- QUESTIONS:
1 - Check these statements against the text on what to see in New York: (a) Times Square is described as a giant mall; (b) the Whitney is placed among the Big Museums; (c) the quoted list includes going to an off-Broadway show. For each one, answer yes or no and quote the exact words that decide it.
2 - In one or two sentences, explain why the text on what to see in New York dismisses Times Square as a tourist trap.

[SOURCE DOCUMENT]

No, it's not. Times Square is a giant mall. A tourist trap with the same crap you'll see anywhere. You don't need to come to New York to eat at Applebee's.

Quote:
Originally Posted by CalMeacham View Post
-- Go to the Big Museums (Natural History, Metropolitan Museum of Art, Museum of Modern Art)
--Go to any of a number of less well-known museums (Whitney, Guggenheim, Museum of the city of New York, New York Historical Society, The Cloisters, etc.)
-- Walk up and down Fifth Avenue, window-shopping, seeing t. Patrick's, visiting Rockefeller Center
-- Go to the Central Park Zoo
-- See if you can get cheap tickets to a Broadway show
-- Go to an off-Broadway show
-- Visit the Empire State Building or the Site of the World Trade Center, The Flatiron Building, the Chrysler Building or some such
-- Go to quasi-historical sites (Fraunces Tavern, Castle Clinton, etc.)

[/SOURCE DOCUMENT]
[PROVIDED MATERIAL]

Relaxed structures: Al5As2Sb3

Biaxial strain was applied to Al5As2Sb3 in the (001) plane. Positive strain is tensile. Indices refer to the conventional cell of the ordered crystal (I-4m2). The atoms and the rest of the lattice relaxed, so that the only stress is the imposed one.

Al5As2Sb3 (I-4m2), +0.5% biaxial strain in the (001) plane, relaxed in PBEsol (VASP):
{"group": "I-4m2", "cell": {"a": 4.25, "c": 29.656}, "sites": [["Al", "2a", 0, 0, 0], ["Al", "4e", 0, 0, 0.197], ["Al", "4e", 0, 0, 0.3937], ["As", "4f", 0, 0.5, 0.1516], ["Sb", "2d", 0, 0.5, 0.75], ["Sb", "4f", 0, 0.5, 0.5531]]}

Al5As2Sb3 (I-4m2), +1% biaxial strain in the (001) plane, relaxed in PBEsol (VASP):
{"group": "I-4m2", "cell": {"a": 4.271, "c": 29.501}, "sites": [["Al", "2a", 0, 0, 0], ["Al", "4e", 0, 0, 0.197], ["Al", "4e", 0, 0, 0.3937], ["As", "4f", 0, 0.5, 0.1516], ["Sb", "2d", 0, 0.5, 0.75], ["Sb", "4f", 0, 0.5, 0.5532]]}

Al5As2Sb3 (I-4m2), +1.5% biaxial strain in the (001) plane, relaxed in PBEsol (VASP):
{"group": "I-4m2", "cell": {"a": 4.292, "c": 29.344}, "sites": [["Al", "2a", 0, 0, 0], ["Al", "4e", 0, 0, 0.197], ["Al", "4e", 0, 0, 0.3937], ["As", "4f", 0, 0.5, 0.1516], ["Sb", "2d", 0, 0.5, 0.75], ["Sb", "4f", 0, 0.5, 0.5532]]}

Al5As2Sb3 (I-4m2), +1.5% biaxial strain in the (001) plane, other dimensions held, relaxed in PBEsol (VASP):
{"group": "I-4m2", "cell": {"a": 4.292, "c": 29.81}, "sites": [["Al", "2a", 0, 0, 0], ["Al", "4e", 0, 0, 0.197], ["Al", "4e", 0, 0, 0.3938], ["As", "4f", 0, 0.5, 0.1516], ["Sb", "2d", 0, 0.5, 0.75], ["Sb", "4f", 0, 0.5, 0.5531]]}

Relaxed structures from a DFT study of these cases:
- Ru in place of one Cu atom 1.0 Å below the Al-terminated θ-CuAl2(001) surface
- Ru in place of one Cu atom 3.5 Å below the Al-terminated θ-CuAl2(001) surface

They can include metastable forms, forms that only their symmetry keeps from distorting, and reference structures, such as a clean host or a free molecule. Many lattices were held, and may come from another functional. Learned potentials proposed many of the starting structures, and made any amorphous part.

A slab (48 Al, 19 Cu and 1 Ru atoms), relaxed in rev-vdW-DF2 with the first 24 atoms held:
68
Lattice="8.5418 0 0 0 8.5418 0 0 0 25.7" pbc="T T F"
Al 2.135 0.783 5.5
Al 5.054 2.135 5.5
Al 7.758 2.135 5.5
Al 2.135 3.488 5.5
Al 6.406 5.054 5.5
Al 0.783 6.406 5.5
Al 3.488 6.406 5.5
Al 6.406 7.758 5.5
Cu 0 0 6.717
Cu 4.271 0 6.717
Cu 0 4.271 6.717
Cu 4.271 4.271 6.717
Al 6.406 0.783 7.934
Al 0.783 2.135 7.934
Al 3.488 2.135 7.934
Al 6.406 3.488 7.934
Al 2.135 5.054 7.934
Al 5.054 6.406 7.934
Al 7.758 6.406 7.934
Al 2.135 7.758 7.934
Cu 0 0 9.15
Cu 4.271 0 9.15
Cu 0 4.271 9.15
Cu 4.271 4.271 9.15
Al 2.127 0.788 10.352
Al 5.058 2.145 10.353
Al 7.771 2.129 10.35
Al 2.142 3.501 10.351
Al 6.399 5.041 10.35
Al 0.769 6.413 10.351
Al 3.483 6.398 10.351
Al 6.415 7.755 10.352
Cu 4.27 0 11.529
Cu 8.541 0.001 11.574
Cu -0.001 4.271 11.556
Cu 4.27 4.272 11.574
Al 6.419 0.789 12.765
Al 0.771 2.123 12.778
Al 3.481 2.15 12.764
Al 6.392 3.499 12.777
Al 2.147 5.044 12.778
Al 5.059 6.394 12.764
Al 7.769 6.419 12.778
Al 2.121 7.754 12.765
Cu 4.27 0.001 13.904
Cu 8.54 0.001 14.031
Cu 4.269 4.272 14.031
Cu 8.54 4.272 13.95
Al 2.15 0.788 15.119
Al 5.056 2.121 15.119
Al 3.483 6.424 15.12
Al 6.388 7.756 15.121
Al 7.78 2.151 15.208
Al 2.119 3.513 15.208
Al 6.419 5.031 15.207
Al 0.758 6.393 15.207
Cu 4.269 0.002 16.333
Cu 8.539 0.001 16.536
Cu 4.269 4.273 16.536
Ru 8.539 4.272 16.53
Al 0.977 2.184 17.483
Al 6.452 3.292 17.484
Al 2.085 5.253 17.482
Al 7.56 6.359 17.484
Al 6.34 0.585 17.56
Al 3.683 2.074 17.557
Al 4.852 6.473 17.56
Al 2.198 7.959 17.557

A slab (48 Al, 19 Cu and 1 Ru atoms), relaxed in rev-vdW-DF2 with the first 24 atoms held:
68
Lattice="8.5418 0 0 0 8.5418 0 0 0 25.7" pbc="T T F"
Al 2.135 0.783 5.5
Al 5.054 2.135 5.5
Al 7.758 2.135 5.5
Al 2.135 3.488 5.5
Al 6.406 5.054 5.5
Al 0.783 6.406 5.5
Al 3.488 6.406 5.5
Al 6.406 7.758 5.5
Cu 0 0 6.717
Cu 4.271 0 6.717
Cu 0 4.271 6.717
Cu 4.271 4.271 6.717
Al 6.406 0.783 7.934
Al 0.783 2.135 7.934
Al 3.488 2.135 7.934
Al 6.406 3.488 7.934
Al 2.135 5.054 7.934
Al 5.054 6.406 7.934
Al 7.758 6.406 7.934
Al 2.135 7.758 7.934
Cu 0 0 9.15
Cu 4.271 0 9.15
Cu 0 4.271 9.15
Cu 4.271 4.271 9.15
Al 2.148 0.783 10.345
Al 7.758 2.148 10.346
Al 0.783 6.394 10.345
Al 6.394 7.758 10.346
Al 5.057 2.125 10.372
Al 2.125 3.485 10.372
Al 6.416 5.057 10.372
Al 3.485 6.416 10.372
Cu 0 0 11.497
Cu 4.27 4.271 11.546
Cu 4.27 0 11.579
Cu -0.001 4.271 11.58
Al 3.495 2.132 12.75
Al 6.446 0.766 12.801
Al 0.764 2.095 12.801
Al 6.41 3.496 12.752
Al 2.131 5.047 12.751
Al 5.045 6.41 12.751
Al 7.776 6.447 12.801
Al 2.095 7.777 12.801
Cu 4.27 4.271 13.943
Ru -0.001 0 14.043
Cu 4.27 0 13.999
Cu 8.541 4.271 14
Al 5.059 2.147 15.149
Al 2.145 3.482 15.148
Al 6.393 5.059 15.15
Al 3.483 6.395 15.148
Al 2.103 0.77 15.216
Al 7.773 2.105 15.217
Al 0.768 6.438 15.217
Al 6.436 7.773 15.216
Cu 4.27 4.271 16.374
Cu 4.27 0.002 16.467
Cu 8.541 4.272 16.469
Cu 0 0 16.699
Al 6.352 0.945 17.472
Al 0.946 2.19 17.473
Al 3.572 2.173 17.501
Al 6.369 3.571 17.501
Al 2.172 4.969 17.5
Al 4.964 6.371 17.504
Al 7.59 6.354 17.47
Al 2.189 7.595 17.472

Relaxed structures: Ba3Ti2PbO9

In Ba3Ti2PbO9, one O atom in 18 (next to 2 Ti) was replaced by N, F or Cl. All runs used one cell of 30 atoms, in which the atoms and the lattice relaxed.

Ba3Ti2PbO9 (P-3m1), relaxed in PBEsol:
{"group": "P-3m1", "cell": {"a": 5.745, "c": 7.056}, "sites": [["Ba", "1a", 0, 0, 0], ["Ba", "2d", "1/3", "2/3", 0.3291], ["O", "3e", 0, 0.5, 0], ["O", "6i", 0.1747, 0.3494, 0.6794], ["Pb", "1b", 0, 0, 0.5], ["Ti", "2d", "1/3", "2/3", 0.8418]]}

N substituting for O (next to 2 Ti) in Ba3Ti2PbO9 (P-3m1), 1 in 18, spin-polarized, relaxed in PBEsol:
{"group": "C2/m", "cell": {"a": 9.981, "b": 5.748, "c": 14.153, "beta": 90.16}, "sites": [["Ba", "2a", 0, 0, 0], ["Ba", "2c", 0, 0, 0.5], ["Ba", "4i", 0.1668, 0.5, 0.1664], ["Ba", "4i", 0.1676, 0.5, 0.6639], ["N", "2b", 0, 0.5, 0], ["O", "2d", 0, 0.5, 0.5], ["O", "4e", 0.25, 0.25, 0], ["O", "4f", 0.25, 0.25, 0.5], ["O", "4i", 0.1696, 0, 0.1608], ["O", "4i", 0.1748, 0, 0.6597], ["O", "8j", 0.0871, 0.2626, 0.3404], ["O", "8j", 0.0908, 0.2621, 0.8385], ["Pb", "4i", 0.0012, 0, 0.7492], ["Ti", "4i", 0.166, 0.5, 0.4211], ["Ti", "4i", 0.1682, 0.5, 0.9198]]}

N substituting for O (next to 2 Ti) in Ba3Ti2PbO9 (P-3m1), 1 in 18, spin-polarized, relaxed in HSE06:
{"group": "C2/m", "cell": {"a": 9.998, "b": 5.745, "c": 14.168, "beta": 90.27}, "sites": [["Ba", "2a", 0, 0, 0], ["Ba", "2c", 0, 0, 0.5], ["Ba", "4i", 0.1665, 0.5, 0.1671], ["Ba", "4i", 0.1678, 0.5, 0.6637], ["N", "2b", 0, 0.5, 0], ["O", "2d", 0, 0.5, 0.5], ["O", "4e", 0.25, 0.25, 0], ["O", "4f", 0.25, 0.25, 0.5], ["O", "4i", 0.1696, 0, 0.1619], ["O", "4i", 0.1752, 0, 0.6603], ["O", "8j", 0.0865, 0.2617, 0.3398], ["O", "8j", 0.0902, 0.2615, 0.8379], ["Pb", "4i", 0.0018, 0, 0.7492], ["Ti", "4i", 0.166, 0.5, 0.4207], ["Ti", "4i", 0.1702, 0.5, 0.9188]]}

F substituting for O (next to 2 Ti) in Ba3Ti2PbO9 (P-3m1), 1 in 18, relaxed in PBEsol:
{"group": "C2/m", "cell": {"a": 10.102, "b": 5.756, "c": 14.267, "beta": 91.07}, "sites": [["Ba", "2a", 0, 0, 0], ["Ba", "2c", 0, 0, 0.5], ["Ba", "4i", 0.1606, 0.5, 0.168], ["Ba", "4i", 0.1709, 0.5, 0.6583], ["F", "2b", 0, 0.5, 0], ["O", "2d", 0, 0.5, 0.5], ["O", "4e", 0.25, 0.25, 0], ["O", "4f", 0.25, 0.25, 0.5], ["O", "4i", 0.1754, 0, 0.1617], ["O", "4i", 0.1832, 0, 0.6601], ["O", "8j", 0.0845, 0.2664, 0.8463], ["O", "8j", 0.0845, 0.2637, 0.3417], ["Pb", "4i", 0.0085, 0, 0.7481], ["Ti", "4i", 0.1638, 0.5, 0.4206], ["Ti", "4i", 0.1824, 0.5, 0.9138]]}

Cl substituting for O (next to 2 Ti) in Ba3Ti2PbO9 (P-3m1), 1 in 18, relaxed in PBEsol:
{"group": "C2/m", "cell": {"a": 10.308, "b": 5.769, "c": 14.381, "beta": 91.9}, "sites": [["Ba", "2a", 0, 0, 0], ["Ba", "2c", 0, 0, 0.5], ["Ba", "4i", 0.1626, 0.5, 0.1792], ["Ba", "4i", 0.1727, 0.5, 0.6571], ["Cl", "2b", 0, 0.5, 0], ["O", "2d", 0, 0.5, 0.5], ["O", "4e", 0.25, 0.25, 0], ["O", "4f", 0.25, 0.25, 0.5], ["O", "4i", 0.1524, 0, 0.1558], ["O", "4i", 0.1833, 0, 0.6546], ["O", "8j", 0.0864, 0.2636, 0.3417], ["O", "8j", 0.1094, 0.267, 0.8351], ["Pb", "4i", 0.0147, 0, 0.7455], ["Ti", "4i", 0.1641, 0.5, 0.4221], ["Ti", "4i", 0.1989, 0.5, 0.9091]]}

Relaxed crystal structures

Zr3GeTe3 (I4132), relaxed in r2SCAN+rVV10:
{"group": "I4_132", "cell": {"a": 11.284}, "sites": [["Zr", "24g", 0.125, 0.1133, 0.3633], ["Ge", "8a", 0.125, 0.125, 0.125], ["Te", "24h", 0.125, 0.3826, 0.8674]]}

Th3GeTe2 (Fddd), relaxed in r2SCAN+rVV10:
{"group": "Fddd", "origin": 2, "cell": {"a": 8.895, "b": 12.473, "c": 26.254}, "sites": [["Th", "16e", 0.3456, 0.125, 0.125], ["Th", "32h", 0.1089, 0.3621, 0.2127], ["Ge", "16g", 0.125, 0.125, 0.0415], ["Te", "16g", 0.125, 0.125, 0.3793], ["Te", "16g", 0.125, 0.125, 0.5448]]}

Y4GeTe3 (Cmmm), relaxed in r2SCAN+rVV10:
{"group": "Cmmm", "cell": {"a": 8.679, "b": 12.172, "c": 4.273}, "sites": [["Y", "4g", 0.276, 0, 0], ["Y", "4j", 0, 0.2659, 0.5], ["Ge", "2c", 0.5, 0, 0.5], ["Te", "2d", 0, 0, 0.5], ["Te", "4e", 0.25, 0.25, 0]]}

Zr3GeTe3 (R3m), relaxed in r2SCAN+rVV10:
{"group": "R3m", "cell": {"a": 3.939, "c": 40.524}, "sites": [["Te", "3a", 0, 0, 0], ["Zr", "3a", 0, 0, 0.7113], ["Ge", "3a", 0, 0, 0.4155], ["Zr", "3a", 0, 0, 0.1174], ["Te", "3a", 0, 0, 0.8322], ["Zr", "3a", 0, 0, 0.546], ["Te", "3a", 0, 0, 0.256]]}
Relaxed structures: SmPd2Ga2

In SmPd2Ga2, every Ga atom was replaced by Al or Zn. Each began in the structure of SmPd2Ga2, and the atoms and the lattice relaxed within its symmetry.

SmPd2Al2 (I4/mmm), held on the lattice of SmPd2Ga2, spin-polarized, relaxed in PBE (VASP):
{"group": "I4/mmm", "cell": {"a": 4.256, "c": 10.819}, "sites": [["Al", "4e", 0, 0, 0.3733], ["Pd", "4d", 0, 0.5, 0.25], ["Sm", "2a", 0, 0, 0]]}

Relaxed structures: In0.5Al0.125Ga0.375P/Zn0.5625Mg0.4375Se on Ge(110)

Each layer is strained to the substrate's lattice, and an alloy is one quasirandom cell.

Bulk In0.5Al0.125Ga0.375P, strained in its (110) plane (2 Al, 6 Ga, 8 In and 16 P atoms), relaxed in r2SCAN+rVV10:
32
Lattice="7.9903 0 0 0 11.3 0 0 0 8.0097" pbc="T T T"
P 5.886 4.24 0.897
P 1.994 9.77 0.894
P 2.109 4.355 1.003
Ga 4.035 5.694 0.966
In 7.957 5.706 0.964
P 5.987 9.66 1.003
In 4.029 11.248 0.962
In 7.948 11.248 0.959
P 0.004 1.411 3
In 2.04 2.881 3.042
In 5.955 2.878 3.04
P 4.101 6.955 3.002
In 2.029 8.424 3.04
Ga 5.955 8.409 3.035
P 3.997 1.29 3.112
P 7.881 7.058 3.11
P 1.999 4.469 5.006
Ga 4.032 5.704 5.037
Al 7.958 5.713 5.04
P 5.882 9.769 5.008
Al 4.029 11.244 5.041
In 7.95 11.248 5.043
P 5.993 4.351 5.117
P 2.102 9.884 5.122
P 4.105 1.412 6.895
P 0.004 7.167 6.899
P 7.88 1.534 7.006
In 2.035 2.884 6.972
Ga 5.952 2.883 6.976
P 4 7.06 7.006
Ga 2.034 8.43 6.978
Ga 5.963 8.42 6.979

A superlattice of the two layers (4 Al, 12 Ga, 16 In, 14 Mg, 32 P, 32 Se and 18 Zn atoms), relaxed in r2SCAN:
128
Lattice="7.9903 0 0 0 11.3 0 0 0 32.6503" pbc="T T T"
P 2.101 4.316 0.943
P 1.98 9.761 0.901
P 5.881 4.282 0.953
In 7.973 5.654 1.112
P 5.991 9.695 1.109
In 4.003 11.195 1.139
In 7.964 11.217 1.079
Ga 4.005 5.642 1.154
P 0 1.487 3.026
In 5.947 2.947 3.092
In 2.035 2.955 3.055
P 4.085 7.012 3.089
In 2.019 8.48 3.083
Ga 5.95 8.468 3.117
P 3.985 1.361 3.189
P 7.879 7.116 3.174
In 7.942 0.006 5.071
P 1.992 4.511 5.053
Ga 4.02 5.751 5.108
Al 7.956 5.763 5.104
P 5.876 9.822 5.084
Al 4.023 11.299 5.111
P 5.987 4.401 5.181
P 2.094 9.941 5.169
P 4.102 1.458 6.969
In 2.027 2.924 7.022
Ga 5.95 2.931 7.035
P 0 7.213 6.966
Ga 2.025 8.487 7.03
Ga 5.962 8.471 7.044
P 7.874 1.574 7.053
P 3.993 7.117 7.06
In 7.95 0 9.03
P 5.884 4.291 8.961
Ga 4.032 5.744 9.015
In 7.961 5.749 9.044
P 1.993 9.816 8.965
P 2.111 4.398 9.066
P 5.99 9.708 9.071
In 4.027 11.295 9.05
P 4.104 6.986 11.045
P 0.007 1.475 11.069
In 2.045 2.941 11.118
In 5.955 2.933 11.102
Ga 5.963 8.442 11.084
In 2.031 8.459 11.107
P 3.998 1.342 11.198
P 7.886 7.085 11.204
P 5.898 9.834 13.022
In 7.953 0.011 13.113
P 2.007 4.504 13.116
Ga 4.037 5.758 13.087
Al 4.034 11.297 13.132
P 6 4.38 13.198
Al 7.966 5.754 13.155
P 2.093 9.951 13.169
Ga 5.981 8.433 14.922
P 4.109 1.399 15.036
In 2.016 2.818 14.998
Ga 5.994 2.816 14.975
P 3.996 7.153 14.984
Ga 2.016 8.45 14.965
P 0.007 7.165 15.055
P 7.894 1.467 15.164
Zn 4.013 0.035 16.926
Zn 7.986 5.787 16.944
Zn 7.979 0.027 16.988
Se 6.051 4.241 16.999
Mg 3.997 5.726 17.014
Se 5.997 9.842 16.997
Se 2 9.869 17.028
Se 1.931 4.272 17.198
Se 3.95 1.352 19.012
Zn 6.03 8.478 19.044
Se 0.055 1.255 19.129
Zn 1.963 2.756 19.12
Mg 6.036 2.783 19.078
Se 7.988 7.023 19.089
Se 3.998 7.148 19.098
Zn 1.961 8.481 19.08
Se 1.957 4.157 21.124
Zn 0.027 5.65 21.135
Se 6.042 9.824 21.075
Mg 3.971 11.257 21.13
Se 6.038 4.229 21.153
Mg 3.974 5.683 21.152
Se 1.947 9.752 21.177
Zn 0.026 11.222 21.173
Mg 6.022 2.787 23.24
Se 0.057 6.953 23.234
Mg 6.036 8.489 23.235
Se 7.986 1.21 23.257
Se 3.998 1.287 23.289
Mg 1.966 2.773 23.261
Se 3.957 7.067 23.26
Zn 1.97 8.451 23.258
Se 6.042 4.245 25.301
Zn 0.025 5.655 25.319
Se 1.992 9.799 25.319
Zn 0.021 11.228 25.346
Zn 3.973 11.232 25.324
Se 1.95 4.178 25.373
Mg 3.976 5.686 25.368
Se 5.997 9.86 25.385
Se 3.948 1.354 27.311
Se 0.056 1.267 27.392
Zn 1.969 2.763 27.354
Mg 6.029 2.792 27.36
Se 0.003 7.027 27.354
Se 3.998 7.131 27.44
Zn 1.969 8.471 27.388
Zn 6.025 8.474 27.394
Se 1.958 4.154 29.361
Se 6.032 4.238 29.432
Zn 0.029 5.634 29.381
Se 6.04 9.808 29.434
Zn 0.032 11.204 29.431
Mg 3.97 11.242 29.413
Mg 3.965 5.676 29.507
Se 1.956 9.731 29.486
Se 0.056 6.981 31.442
Se 3.999 1.322 31.546
Se 7.982 1.308 31.462
Mg 1.996 2.869 31.561
Mg 5.99 2.87 31.562
Zn 1.982 8.474 31.625
Mg 6.003 8.46 31.599
Se 3.942 6.989 31.694

Relaxed crystal structures

PHSF2 (P21/c), relaxed in r2SCAN+D4:
{"group": "P2_1/c", "cell": {"a": 9.248, "b": 4.259, "c": 8.365, "beta": 98.87}, "sites": [["P", "4e", 0.2246, 0.0292, 0.4174], ["H", "4e", 0.2627, 0.6931, 0.0387], ["S", "4e", 0.373, 0.2504, 0.8323], ["F", "4e", 0.1122, 0.236, 0.4907], ["F", "4e", 0.1147, 0.6575, 0.7928]]}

[/PROVIDED MATERIAL]

- REPLIES:
1 -
(a) Yes: "Times Square is a giant mall."
(b) No: "less well-known museums (Whitney, Guggenheim"
(c) Yes: "Go to an off-Broadway show"

2 - Times Square is dismissed because it has the same things you will see anywhere. Eating at Applebee's, for instance, does not require coming to New York.